- _WORK REQUIRED_
The listing below should be written out again word for word, please.

- _INFORMATION SUPPLIED_
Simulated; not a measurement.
{"formula": "Mg2SnO4", "space_group": "P4_122", "property": "quasiparticle band gap", "method": {"name": "G₀W₀ from r²SCAN, without phonons or spin–orbit coupling, but for the values that name the coupling", "program": "dft", "known_error": "In our tests on 25 oxides such as SnO₂, CaO and LaAlO₃, G₀W₀ from r²SCAN missed 12 measured band gaps by 0.4 eV on average, either way, and lay 0.3 above 13 edges of absorption."}, "notes": ["For the gap with spin–orbit coupling, each band edge is moved as the coupling moves it in r²SCAN.", "Excitons absorb light below this gap: by some tens of meV in a covalent semiconductor, by up to several tenths of an eV in an oxide, and by 1 to 4 eV where molecular ions or separate groups, such as NO₂⁻ or VO₄³⁻, hold them.", "The DFT code gives the quasiparticle levels, and our own scripts extrapolate them in plane waves and k-points and interpolate them onto a denser mesh of k-points."], "values": {"band_gap_eV": 5.78, "gap_type": "indirect", "valence_top_at": "X", "conduction_bottom_at": "Γ", "least_direct_gap_eV": 5.89, "least_direct_gap_at": "Γ", "numerical_error_eV": 0.08, "quasiparticle_weight_at_valence_top": 0.79, "quasiparticle_weight_at_conduction_bottom": 0.85, "gap_between_the_same_states_in_r²SCAN_eV": 3.77, "gap_between_the_same_states_with_bare_exchange_eV": 12.9, "band_gap_with_spin_orbit_eV": 5.79, "least_direct_gap_with_spin_orbit_eV": 5.89}, "structure": {"cell": {"a": 6.113, "c": 8.635}, "sites": [["Mg", "4a", 0, 0.2326, 0], ["Mg", "4c", 0.251, 0.251, 0.375], ["Sn", "4b", 0.5, 0.2343, 0], ["O", "8d", 0.0132, 0.2532, 0.7578], ["O", "8d", 0.2552, 0.4782, 0.9905]], "relaxed_in": "r²SCAN", "starting_structure": "a calculated one from the Alexandria database"}, "ground_state": {"method": "r²SCAN", "program": "dft", "energy_above_hull_meV_per_atom": 0, "band_gap_eV": 3.77, "band_gap_with_spin_orbit_eV": 3.77, "magnetic_order": "none"}, "notes_on_the_results": {"notes": ["On 18 k-points, with the screening and the empty bands cut off at 100 eV, G₀W₀'s gap is an unconverged 5.36 eV. Extrapolating the mesh, from 8 and 18 points, changes that by −0.01 eV. Extrapolating the basis, by runs with harder PAW files and cutoffs of up to 260 eV on a coarser mesh, and by a remainder that is fitted to higher cutoffs in small cells, changes it by +0.44 eV. An edge lies between the mesh's points, where the correction is interpolated. The numerical error is about ±0.08 eV, mostly from the basis.", "Spin–orbit coupling changes r²SCAN's gap by under 0.02 eV."]}, "run_times": {"this_property": ["G₀W₀@r²SCAN quasiparticle energies with their ground state, 4 runs (28 atoms): from 23 s (2 k-points, 849 bands, 100 eV screening cutoff) to 80 s (2 k-points, 1,685 bands, 165 eV screening cutoff) on 4 vCPUs (AMD EPYC), summing to 3.4 min.", "G₀W₀@r²SCAN quasiparticle energies with their ground state, 2 runs (28 atoms): 42 s (18 k-points, 849 bands, 100 eV screening cutoff) and 64 s (2 k-points, 3,204 bands, 260 eV screening cutoff) on 16 vCPUs (AMD EPYC).", "r²SCAN single point with band energies (28 atoms, 36 k-points, bands at 5 k-points): 17 s on 4 vCPUs (AMD EPYC).", "r²SCAN+SOC single point with band energies (28 atoms, 36 k-points, with a search for the band edges over many further k-points): 18 s on 16 vCPUs (AMD EPYC).", "Together these used 48 vCPU-minutes."]}}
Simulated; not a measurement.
{"formula": "La2Zn4SnGe3", "space_group": "P-4m2", "property": "Mössbauer parameters", "of": {"nucleus": "119Sn"}, "method": {"name": "r²SCAN", "program": "dft", "known_error": "In our tests its isomer shifts missed 27 measured ones by 0.12 mm/s on average, and its splittings were typically a quarter off, and too large for tin(II)."}, "notes": ["The parameters are for atoms at rest. Velocities are for the γ ray of 23.87 keV. The splitting has the sign of eQVzz, for the excited level's tabulated quadrupole moment Q of −132 mb (Stone, IAEA, INDC(NDS)-0833, 2021).", "The isomer shift is against CaSnO₃ or SnO₂, from the density at the nucleus by a straight line that is fitted to the measured shifts of 27 sites. How well it ranks similar crystals hasn't been tested.", "Spin–orbit coupling is left out, which can move the gradients at and beside Sn. In our tests it moved some heavy elements' by next to nothing, and Bi's in Bi₂Se₃ by over half.", "The remaining notes are on the crystal's structure and ground state.", "r²SCAN puts grey tin, the reference for Sn, about 0.1 eV per atom too far below white tin, the metal (against the real difference in Mehl et al., arXiv:2010.07168). So a metal's formation energy can be about 0.1 eV too high for each Sn atom, as our fit to measured intermetallics also finds, with a wide scatter. That changes its energy above the hull only where elemental Sn is a competing phase."], "values": {"sites": {"Sn": {"isomer_shift_mm_per_s": 2.06, "quadrupole_splitting_mm_per_s": 1.38, "Vzz_1e21_V_per_m2": -16.6, "asymmetry": 0, "Vzz_axis": "along c"}}}, "structure": {"cell": {"a": 4.536, "c": 10.103}, "sites": [["La", "2g", 0, 0.5, 0.2449], ["Zn", "1a", 0, 0, 0], ["Zn", "1b", 0.5, 0.5, 0], ["Zn", "2g", 0, 0.5, 0.6352], ["Sn", "1c", 0.5, 0.5, 0.5], ["Ge", "1d", 0, 0, 0.5], ["Ge", "2g", 0, 0.5, 0.875]], "relaxed_in": "r²SCAN", "starting_structure": "a calculated one from the Alexandria database"}, "ground_state": {"method": "r²SCAN", "program": "dft", "energy_above_hull_meV_per_atom": 65, "magnetic_order": "none"}, "notes_on_the_results": {"notes": ["By Löwdin's projections, Sn's valence shell holds 1.54 s and 3.20 p electrons, of which the p orbital along the axis of Vzz holds 1.23 electrons, and the two across it 0.99 each on average. These counts move charge from anions to cations, so they compare only between sites with like neighbours, and to about 0.03 electron. In our tests such counts followed large changes of a gradient, but not always those of about 10%. In a few test crystals an s electron was worth about +3.6 mm/s of shift, and a p electron −0.4."]}, "run_times": {"this_property": ["r²SCAN single point with electric field gradients, 2 runs (10 atoms): 20 s (968 k-points) and 28 s (1,960 k-points) on 16 vCPUs (AMD EPYC).", "r²SCAN single point (10 atoms, 432 k-points): 84 s on 4 vCPUs (Intel Xeon).", "Together these used 18 vCPU-minutes."]}}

- _RESPONSE TO THIS EXERCISE_
Simulated; not a measurement.
{"formula": "Mg2SnO4", "space_group": "P4_122", "property": "quasiparticle band gap", "method": {"name": "G₀W₀ from r²SCAN, without phonons or spin–orbit coupling, but for the values that name the coupling", "program": "dft", "known_error": "In our tests on 25 oxides such as SnO₂, CaO and LaAlO₃, G₀W₀ from r²SCAN missed 12 measured band gaps by 0.4 eV on average, either way, and lay 0.3 above 13 edges of absorption."}, "notes": ["For the gap with spin–orbit coupling, each band edge is moved as the coupling moves it in r²SCAN.", "Excitons absorb light below this gap: by some tens of meV in a covalent semiconductor, by up to several tenths of an eV in an oxide, and by 1 to 4 eV where molecular ions or separate groups, such as NO₂⁻ or VO₄³⁻, hold them.", "The DFT code gives the quasiparticle levels, and our own scripts extrapolate them in plane waves and k-points and interpolate them onto a denser mesh of k-points."], "values": {"band_gap_eV": 5.78, "gap_type": "indirect", "valence_top_at": "X", "conduction_bottom_at": "Γ", "least_direct_gap_eV": 5.89, "least_direct_gap_at": "Γ", "numerical_error_eV": 0.08, "quasiparticle_weight_at_valence_top": 0.79, "quasiparticle_weight_at_conduction_bottom": 0.85, "gap_between_the_same_states_in_r²SCAN_eV": 3.77, "gap_between_the_same_states_with_bare_exchange_eV": 12.9, "band_gap_with_spin_orbit_eV": 5.79, "least_direct_gap_with_spin_orbit_eV": 5.89}, "structure": {"cell": {"a": 6.113, "c": 8.635}, "sites": [["Mg", "4a", 0, 0.2326, 0], ["Mg", "4c", 0.251, 0.251, 0.375], ["Sn", "4b", 0.5, 0.2343, 0], ["O", "8d", 0.0132, 0.2532, 0.7578], ["O", "8d", 0.2552, 0.4782, 0.9905]], "relaxed_in": "r²SCAN", "starting_structure": "a calculated one from the Alexandria database"}, "ground_state": {"method": "r²SCAN", "program": "dft", "energy_above_hull_meV_per_atom": 0, "band_gap_eV": 3.77, "band_gap_with_spin_orbit_eV": 3.77, "magnetic_order": "none"}, "notes_on_the_results": {"notes": ["On 18 k-points, with the screening and the empty bands cut off at 100 eV, G₀W₀'s gap is an unconverged 5.36 eV. Extrapolating the mesh, from 8 and 18 points, changes that by −0.01 eV. Extrapolating the basis, by runs with harder PAW files and cutoffs of up to 260 eV on a coarser mesh, and by a remainder that is fitted to higher cutoffs in small cells, changes it by +0.44 eV. An edge lies between the mesh's points, where the correction is interpolated. The numerical error is about ±0.08 eV, mostly from the basis.", "Spin–orbit coupling changes r²SCAN's gap by under 0.02 eV."]}, "run_times": {"this_property": ["G₀W₀@r²SCAN quasiparticle energies with their ground state, 4 runs (28 atoms): from 23 s (2 k-points, 849 bands, 100 eV screening cutoff) to 80 s (2 k-points, 1,685 bands, 165 eV screening cutoff) on 4 vCPUs (AMD EPYC), summing to 3.4 min.", "G₀W₀@r²SCAN quasiparticle energies with their ground state, 2 runs (28 atoms): 42 s (18 k-points, 849 bands, 100 eV screening cutoff) and 64 s (2 k-points, 3,204 bands, 260 eV screening cutoff) on 16 vCPUs (AMD EPYC).", "r²SCAN single point with band energies (28 atoms, 36 k-points, bands at 5 k-points): 17 s on 4 vCPUs (AMD EPYC).", "r²SCAN+SOC single point with band energies (28 atoms, 36 k-points, with a search for the band edges over many further k-points): 18 s on 16 vCPUs (AMD EPYC).", "Together these used 48 vCPU-minutes."]}}
Simulated; not a measurement.
{"formula": "La2Zn4SnGe3", "space_group": "P-4m2", "property": "Mössbauer parameters", "of": {"nucleus": "119Sn"}, "method": {"name": "r²SCAN", "program": "dft", "known_error": "In our tests its isomer shifts missed 27 measured ones by 0.12 mm/s on average, and its splittings were typically a quarter off, and too large for tin(II)."}, "notes": ["The parameters are for atoms at rest. Velocities are for the γ ray of 23.87 keV. The splitting has the sign of eQVzz, for the excited level's tabulated quadrupole moment Q of −132 mb (Stone, IAEA, INDC(NDS)-0833, 2021).", "The isomer shift is against CaSnO₃ or SnO₂, from the density at the nucleus by a straight line that is fitted to the measured shifts of 27 sites. How well it ranks similar crystals hasn't been tested.", "Spin–orbit coupling is left out, which can move the gradients at and beside Sn. In our tests it moved some heavy elements' by next to nothing, and Bi's in Bi₂Se₃ by over half.", "The remaining notes are on the crystal's structure and ground state.", "r²SCAN puts grey tin, the reference for Sn, about 0.1 eV per atom too far below white tin, the metal (against the real difference in Mehl et al., arXiv:2010.07168). So a metal's formation energy can be about 0.1 eV too high for each Sn atom, as our fit to measured intermetallics also finds, with a wide scatter. That changes its energy above the hull only where elemental Sn is a competing phase."], "values": {"sites": {"Sn": {"isomer_shift_mm_per_s": 2.06, "quadrupole_splitting_mm_per_s": 1.38, "Vzz_1e21_V_per_m2": -16.6, "asymmetry": 0, "Vzz_axis": "along c"}}}, "structure": {"cell": {"a": 4.536, "c": 10.103}, "sites": [["La", "2g", 0, 0.5, 0.2449], ["Zn", "1a", 0, 0, 0], ["Zn", "1b", 0.5, 0.5, 0], ["Zn", "2g", 0, 0.5, 0.6352], ["Sn", "1c", 0.5, 0.5, 0.5], ["Ge", "1d", 0, 0, 0.5], ["Ge", "2g", 0, 0.5, 0.875]], "relaxed_in": "r²SCAN", "starting_structure": "a calculated one from the Alexandria database"}, "ground_state": {"method": "r²SCAN", "program": "dft", "energy_above_hull_meV_per_atom": 65, "magnetic_order": "none"}, "notes_on_the_results": {"notes": ["By Löwdin's projections, Sn's valence shell holds 1.54 s and 3.20 p electrons, of which the p orbital along the axis of Vzz holds 1.23 electrons, and the two across it 0.99 each on average. These counts move charge from anions to cations, so they compare only between sites with like neighbours, and to about 0.03 electron. In our tests such counts followed large changes of a gradient, but not always those of about 10%. In a few test crystals an s electron was worth about +3.6 mm/s of shift, and a p electron −0.4."]}, "run_times": {"this_property": ["r²SCAN single point with electric field gradients, 2 runs (10 atoms): 20 s (968 k-points) and 28 s (1,960 k-points) on 16 vCPUs (AMD EPYC).", "r²SCAN single point (10 atoms, 432 k-points): 84 s on 4 vCPUs (Intel Xeon).", "Together these used 18 vCPU-minutes."]}}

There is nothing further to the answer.